[Instructions for the task] Decide whether each statement agrees with the parliamentary exchange on imported chairs and Merseyside electricity charges, and give yes or no with the deciding words of the text quoted exactly. 1. The Department has received no complaint about the particular chairs referred to. 2. The reply on electricity charges cites cases in which the charges deterred an industrialist from establishing a factory in the area. 3. The efficacy of the procedure under the Act is said to be a matter for the Minister of Fuel and Power.

[Selected extract]
-=-=-

Will my hon. and learned Friend bear in mind that the Utility mark should be a guarantee of quality and of standard and that the quality of these imported chairs is far below the quality of chairs manufactured in this country? Is he aware that the Utility specification with which our people have to comply makes it impossible for them to manufacture chairs at so low a figure as these imported chairs?

The variation licences do not permit any lowering of quality and the same standard is applied to the article whether it is imported or home produced. In regard to the particular chairs to which my hon. Friend referred, no complaint of any kind has been received by my Department.

If I produce the two chairs, one made in one country and the other made in another country, will my hon. and learned Friend sit on both and judge of their quality?

Will the hon. and learned Gentleman give an assurance that there has been no lowering of the Utility standard for either overseas goods or home-produced goods?

Will my hon. and learned Friend bear in mind that blind persons as well as others are engaged in making this cane furniture and that if importation is continued it may have a very serious effect on their employment?

Electricity Charges, Merseyside

27.

asked the President of the Board of Trade whether his attention has been called to the disproportionately high charges made for electricity for industrial purposes by the Merseyside and North Wales Electricity Board which are having a deterrent effect on new industries considering establishing themselves in the Merseyside Development Area in how many cases has this factor been represented to him as deciding industrial developers to establish their factories elsewhere; and if he will consult with the British Electricity Authority with a view to the reduction of these tariffs.

I am informed that a complaint has been made to the Ministry of Fuel and Power about electricity charges in the Merseyside area, but I would remind my hon. Friend that the Electricity Act, 1947, provides machinery for dealing with such complaints. I do not know of any case in which electricity charges have deterred an industrialist from establishing a factory in the area.

Will my hon. and learned Friend agree that the standard of electricity charges is a very important factor to be taken into account by intending industrialists? Is he further aware that the machinery for consumer consultation to which he referred in his answer is very ineffective? Would he do what he can to improve it to make it more effective?

I stated in my original answer that we knew of no case in which electricity charges had in fact deterred an industrialist from establishing a factory in the area. The question of the efficacy of the procedure under the Act is, of course, for my right hon. Friend the Minister of Fuel and Power and not for me.

Is the hon. and learned Gentleman aware that these increased charges are placing a very severe burden on industries which are already suffering badly? If I supply him with evidence that the cost per unit of electricity for some mills has trebled during the last four months, will he look into the case?

-=-=-

[Material provided]
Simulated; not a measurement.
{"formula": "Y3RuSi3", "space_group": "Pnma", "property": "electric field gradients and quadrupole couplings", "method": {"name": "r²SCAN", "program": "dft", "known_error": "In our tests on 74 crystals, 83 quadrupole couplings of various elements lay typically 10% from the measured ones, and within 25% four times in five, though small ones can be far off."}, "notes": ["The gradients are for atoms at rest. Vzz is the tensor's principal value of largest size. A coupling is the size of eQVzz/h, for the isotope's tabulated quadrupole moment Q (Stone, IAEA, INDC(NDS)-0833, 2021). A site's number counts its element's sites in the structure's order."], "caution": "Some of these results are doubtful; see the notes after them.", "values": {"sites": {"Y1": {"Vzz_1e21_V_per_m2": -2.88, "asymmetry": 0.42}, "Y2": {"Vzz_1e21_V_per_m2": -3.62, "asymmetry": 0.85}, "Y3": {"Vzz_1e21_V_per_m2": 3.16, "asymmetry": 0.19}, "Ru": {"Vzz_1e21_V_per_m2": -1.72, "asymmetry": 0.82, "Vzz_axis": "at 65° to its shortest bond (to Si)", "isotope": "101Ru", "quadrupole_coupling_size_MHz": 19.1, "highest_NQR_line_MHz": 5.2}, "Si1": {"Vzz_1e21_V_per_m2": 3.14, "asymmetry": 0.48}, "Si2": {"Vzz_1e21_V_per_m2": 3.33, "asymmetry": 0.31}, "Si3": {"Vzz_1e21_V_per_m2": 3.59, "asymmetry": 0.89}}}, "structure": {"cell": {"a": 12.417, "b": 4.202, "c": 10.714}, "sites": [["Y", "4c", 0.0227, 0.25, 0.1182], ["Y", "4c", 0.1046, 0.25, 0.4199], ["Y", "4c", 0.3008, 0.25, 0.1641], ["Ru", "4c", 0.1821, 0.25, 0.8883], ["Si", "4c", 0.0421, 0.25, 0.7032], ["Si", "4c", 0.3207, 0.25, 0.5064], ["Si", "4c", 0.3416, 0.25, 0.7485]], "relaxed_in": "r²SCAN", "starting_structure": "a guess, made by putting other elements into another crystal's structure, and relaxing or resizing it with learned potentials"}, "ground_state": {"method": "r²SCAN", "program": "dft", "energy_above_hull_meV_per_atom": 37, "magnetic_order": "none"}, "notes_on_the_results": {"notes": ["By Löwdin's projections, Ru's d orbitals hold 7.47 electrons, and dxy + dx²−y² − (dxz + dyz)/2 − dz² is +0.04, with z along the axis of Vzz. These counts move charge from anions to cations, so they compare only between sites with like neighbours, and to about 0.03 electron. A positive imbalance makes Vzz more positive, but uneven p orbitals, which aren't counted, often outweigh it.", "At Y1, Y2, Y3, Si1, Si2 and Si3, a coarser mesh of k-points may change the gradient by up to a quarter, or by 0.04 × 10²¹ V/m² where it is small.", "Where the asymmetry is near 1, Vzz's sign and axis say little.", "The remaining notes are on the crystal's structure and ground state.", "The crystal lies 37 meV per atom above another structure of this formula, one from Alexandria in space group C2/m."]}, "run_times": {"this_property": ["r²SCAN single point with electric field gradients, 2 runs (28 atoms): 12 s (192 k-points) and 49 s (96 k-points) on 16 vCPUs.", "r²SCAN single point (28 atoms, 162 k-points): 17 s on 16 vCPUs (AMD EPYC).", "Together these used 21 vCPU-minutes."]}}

-=-=-

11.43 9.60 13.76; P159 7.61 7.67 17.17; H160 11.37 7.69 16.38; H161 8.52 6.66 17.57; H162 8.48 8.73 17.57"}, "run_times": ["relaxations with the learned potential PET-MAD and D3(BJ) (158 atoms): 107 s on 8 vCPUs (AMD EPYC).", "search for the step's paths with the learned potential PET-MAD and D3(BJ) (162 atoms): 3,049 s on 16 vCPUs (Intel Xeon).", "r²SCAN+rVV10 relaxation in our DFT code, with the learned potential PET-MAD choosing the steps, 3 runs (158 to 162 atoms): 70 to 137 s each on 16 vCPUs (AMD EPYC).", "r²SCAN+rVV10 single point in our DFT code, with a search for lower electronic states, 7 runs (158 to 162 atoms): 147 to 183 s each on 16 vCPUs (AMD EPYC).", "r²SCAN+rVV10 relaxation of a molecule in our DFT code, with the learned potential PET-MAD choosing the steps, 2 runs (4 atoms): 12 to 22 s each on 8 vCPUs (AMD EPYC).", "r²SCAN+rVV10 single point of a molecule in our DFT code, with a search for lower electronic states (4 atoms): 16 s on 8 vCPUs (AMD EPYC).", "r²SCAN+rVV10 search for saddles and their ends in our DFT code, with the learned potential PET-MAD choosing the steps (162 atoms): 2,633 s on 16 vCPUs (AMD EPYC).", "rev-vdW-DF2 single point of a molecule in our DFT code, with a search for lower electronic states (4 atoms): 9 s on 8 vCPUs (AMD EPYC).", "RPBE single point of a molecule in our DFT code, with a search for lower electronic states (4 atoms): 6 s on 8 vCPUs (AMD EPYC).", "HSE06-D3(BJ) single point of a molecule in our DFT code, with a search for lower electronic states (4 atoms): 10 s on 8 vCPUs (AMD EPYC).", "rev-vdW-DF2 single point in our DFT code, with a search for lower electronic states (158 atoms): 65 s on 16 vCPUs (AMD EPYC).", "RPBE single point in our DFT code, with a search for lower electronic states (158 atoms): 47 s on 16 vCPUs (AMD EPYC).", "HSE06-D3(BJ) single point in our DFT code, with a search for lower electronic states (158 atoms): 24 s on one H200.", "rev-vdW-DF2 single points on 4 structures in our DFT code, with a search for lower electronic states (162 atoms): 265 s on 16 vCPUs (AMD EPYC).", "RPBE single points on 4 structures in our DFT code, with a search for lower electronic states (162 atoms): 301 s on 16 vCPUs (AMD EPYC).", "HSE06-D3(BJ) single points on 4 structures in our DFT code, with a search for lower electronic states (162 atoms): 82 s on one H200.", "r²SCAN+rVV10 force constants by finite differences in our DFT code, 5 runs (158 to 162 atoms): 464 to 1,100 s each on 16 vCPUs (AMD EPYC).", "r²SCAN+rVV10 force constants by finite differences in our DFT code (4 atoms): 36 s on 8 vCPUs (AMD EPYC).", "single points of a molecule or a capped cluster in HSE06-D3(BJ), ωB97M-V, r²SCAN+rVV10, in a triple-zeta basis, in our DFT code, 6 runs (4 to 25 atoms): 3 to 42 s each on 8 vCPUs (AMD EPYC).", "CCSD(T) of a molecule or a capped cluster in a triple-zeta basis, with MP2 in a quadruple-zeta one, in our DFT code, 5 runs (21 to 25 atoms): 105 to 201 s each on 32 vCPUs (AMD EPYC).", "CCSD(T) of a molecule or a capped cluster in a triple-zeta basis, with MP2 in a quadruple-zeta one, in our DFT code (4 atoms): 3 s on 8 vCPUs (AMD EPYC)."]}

-=-=-

[Exercise answer]
1. Yes: "no complaint of any kind has been received by my Department."
2. No: "I do not know of any case in which electricity charges have deterred an industrialist from establishing a factory in the area."
3. Yes: "The question of the efficacy of the procedure under the Act is, of course, for my right hon. Friend the Minister of Fuel and Power and not for me."